Her singing was dominated by a backing track. Her moves were nothing special - defined by much strutting and stripper-like shimmying, with the minimum amount of acrobatics to prove her mettle as a dance-pop queen. Her physical form, still beautiful, didn't take one's breath away the way it did when she was 17.
But on the opening night of her Circus tour at the New Orleans Arena, Britney Spears, the mighty Aphrodite with the troublesome tawdry streak, nonetheless renewed her claim as one of the world's most adept manipulators of the public interest.
The intensely bespangled show - which sticks closely to the big top theme that also defined her latest album - featured a huge array of tricks and extra players, including jugglers, clowns, magicians, martial artists, acrobats and rings of fire. Somewhere in there was Spears herself, looking hearteningly happy as she took on the role of ring-mistress, clearly relishing the chance to prove herself healthy and in control.
The evening began with a performance by the Big Apple Circus that included a female acrobat who stumbled once on the beam, but got right up and performed a stunning back flip. The faux-pas wasn't staged, but might have been; Spears has similarly stumbled. This tour is her all-important comeback; if it fails, her career will effectively be over.

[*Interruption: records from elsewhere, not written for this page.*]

Calculated properties

[PBEsol] TaMoC2 (P-6m2): average volume per atom = 10.7 Å³/atom
[SevenNet-l3i5 (machine-learned potential)] NaHF2 (R-3m): average volume per atom = 12.4 Å³/atom; vs experiment: volume = 11.98 Å³/atom (diffraction)
[AM05] vacancy-ordered double perovskite Cs2SnCl6 (Fm-3m), -1% biaxial strain in the (001) plane: average volume per atom = 33.5 Å³/atom; vs experiment: unstrained Cs2SnCl6 (Fm-3m): volume = 30.97 Å³/atom (diffraction)
[PBEsol] TaNb2 (I4/mmm): average volume per atom = 17.6 Å³/atom
[PET-MAD-S 1.6 (machine-learned potential)] SrMg2N2 (P-3m1), ε_[11-20] = +0.8%, uniaxial: average volume per atom = 14.5 Å³/atom
[LDA] RuOsSi2 (P4/mmm): average volume per atom = 12.3 Å³/atom
[PET-OMAD-S (machine-learned potential)] Pb2ZnTe3 (P-3m1): average volume per atom = 29.5 Å³/atom
[PET-OMAD-S (machine-learned potential)] AlB2-type NbB2: average volume per atom = 9.1 Å³/atom
[r2SCAN] wurtzite CdTe, at 1.5 GPa: average volume per atom = 34.1 Å³/atom; vs experiment: CdTe (F-43m) at ambient pressure: volume = 34.01 Å³/atom (diffraction)
[MACE-MPA-0+D3(BJ) (machine-learned potential)] rock salt CaSe (Fm-3m): average volume per atom = 25.6 Å³/atom
[AM05] bcc Cr (remark: doubtful): average volume per atom = 11.0 Å³/atom; vs experiment: volume = 11.99 Å³/atom (diffraction)
[PET-OMat-S (machine-learned potential)] CoPtCuAl3 (P4mm): average volume per atom = 13.2 Å³/atom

First-principles data

- Mo$_2$Ni$_9$Ti [R3m], [0001] axis strained uniaxially by -0.5%: GGA-PBEsol mean lateral strain ε$_{lat}$ 0.130 %
- Ba$_2$MnO$_6$Zr [P4/mmm]: r2SCAN+rVV10 (remark: not the ground state) highest spin magnetic moment among all atomic sites 2.516 μB
- GaSiTa [P3$_2$12]: PET-OMat-S (machine-learned potential) V/N 15.7 A^3/atom
- ZrTi5N6 [C2/m]: GGA-PBEsol density of electronic states g(E) within roughly 0.4 eV on either side of the Fermi level 0.426 states/eV per atom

Computed values

trigonal KCoPt<sub>2</sub>O<sub>6</sub>(0001) slab (P-31m, No. 162), non-spin-polarized by r2SCAN+U -> VBM depth below vacuum 3.09 eV
BiScTe (P4/nmm) by r2SCAN+rVV10 -> incompressibility 47 GPa
rhombohedral NdPaO<sub>4</sub> (R-3m, No. 166) by r2SCANh (remark: 4f levels left out) -> calculated E<sub>g</sub> (direct) 4.76 eV, calculated electronic band gap E<sub>g</sub> with SOC included 4.40 eV
HgInPS (P3m1), temperature: 300 by Boltzmann equation in PET-MAD, on a structure that the potential relaxed and DFT didn't -> coherence fraction κ<sub>C</sub>/κ<sub>L</sub> at 300 K (MLIP, BTE) 1.47 %, Γ<sub>4ph</sub>/Γ<sub>total</sub> of heat-carrying modes (300 K, BTE, ML potential) 32.9 %, mean free path above which phonons carry half of the heat at 300 K (Boltzmann transport, machine-learned potential) 14.8 nm, lattice thermal conductivity along the a axis at 300 K from the Boltzmann transport equation with a machine learning interatomic potential 3.25 W/mK, κ<sub>ph</sub>,b (300 K, MLIP + BTE) 3.25 W/mK, MLIP-based BTE lattice thermal conductivity along c at 300 K 2.03 W/mK
Ga3AlO6 (R3) by HSE06 hybrid DFT -> calculated E<sub>g</sub> (direct) 5.39 eV, calculated electronic band gap E<sub>g</sub> with SOC included 5.21 eV; vs observed: Al0.5Ga1.5O3 (alloy, monoclinic beta, C2/m): band gap = 5.15 eV (film, XPS energy loss onset)
LuCuZn2Te4 (R3m) by an optimally tuned hybrid (PBE-based, with a spin-orbit correction) -> min. direct gap minus E<sub>g</sub> (optimally tuned hybrid DFT) 0.41 eV
monoclinic ordered FeSe<sub>1.5</sub>S<sub>0.5</sub>(20-1) slab (P2<sub>1</sub>, No. 4), non-spin-polarized by r2SCAN+rVV10 -> surface energy σ 1.42 J m-2
Cs2Tl8Al10HfGe9O40 (P-4) by HSE06 hybrid DFT -> calculated E<sub>g</sub> (direct) 4.83 eV, calculated density 4.53 g/cm^3, energy above the convex hull of competing phases 21 meV per atom
rhombohedral Al<sub>3</sub>O<sub>3</sub>N (R-3m, No. 166) by r2SCAN meta-GGA -> atomic volume 9.1 Å³/atom
monoclinic TlFeF<sub>4</sub> (P2<sub>1</sub>/m, No. 11) by HSE06, on the structure from r2SCAN+U -> high-frequency dielectric constant 2.86
tetragonal Co<sub>3</sub>PtBe<sub>4</sub> (P4/mmm, No. 123) by r2SCAN, with independent particles -> film extinction coefficient at 193 nm 1.64, index of refraction of the film at 193 nm 1.71, thickness giving an optical density (OD) of 3 at a wavelength of 193 nm 66 nm
orthorhombic Y<sub>3</sub>Rh (Pnma, No. 62) by r2SCAN meta-GGA -> atomic volume 27.3 Å³/atom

It will not fail. She will get back up on the beam. The director, Jamie King, has made sure of that. If your star is a bit unstable, the best solution is to surround her with a backing troupe that can step in when she fumbles. Much like her music, the Circus tour is all about added value. Instead of purchasing the coolest new beats and synth-pop augmentations, King and Spears signed up those experienced carny stars not only to fill in the gaps between numbers but enhance - distract from? - her own time onstage.
One constant challenge for Spears and her collaborators is how to adapt the soft-core erotica at the heart of her self-expression to the family audience that has somehow stuck with her since she left The All New Mickey Mouse Club. The circus motif proved ideal. Circuses are magical and creepy, home to pink-tutu wearing high-wire princesses and creepy bearded ladies, loved by children but famously run by flim flam artists and freaks. In the circus, Spears finds her perfect metaphor for her own life as the world's favourite fallen angel. This particular iteration of a theme (that Madonna and Christina Aguilera have also explored) neatly balanced the wholesome with the downright nasty; though its scenarios were obvious, they still worked well under Spears' command.
Most daring was a sequence that began with a video that showed masked interlopers borrowed from the Stanley Kubrick film Eyes Wide Shut, who writhed about on divans as Spears mouthed the Marilyn Manson version of the Eurythmics song Sweet Dreams (Are Made of This). Spears then emerged to re-enact the scene wearing two versions of a white-gold gymnast's leotard with her erogenous zones highlighted in black. She gave a lap dance to a clown; she was lifted aloft by a pair of acrobats and did some simulated heavy petting. In truth, nothing matched the raciest moments of Janet Jackson's last tour, but as mainstream erotica, it was effective.
This sequence wasn't quite as much fun, however, as the Bollywood version of Me Against the Music, based around some very well-choreographed group dancing, complete with Spears making mudras with her hands in a gorgeous green and gold harem pants ensemble. The night's take on Hot As Ice was also a kick, with Spears serving as an apt assistant to "the Misfit of Magic", Edward Alonzo.
One moment during the night did seem like a mistake. Spears disappeared several times during the set, to change costumes or allow her fellow performers a chance to show their skills. At one point, however, she didn't seem to resurface. Her backing singers awkwardly stood centre stage as her voice drifted forth, as if from beneath the stage.
Despite that first-night stumble and several numbers in which her dancing was no more than adequate, Spears can safely call this performance a success. She apparently has no interest in proving herself as a vocalist; Pink is a better acrobat, and her old friend Justin Timberlake is a far better dancer. But anyone who thinks her lacklustre would do well to remember what she really is: a burlesque performer, a carny's dream born a century or so too late to be fated to ply her art upon the midway, but able to fulfil the spectacle of blond ambition now.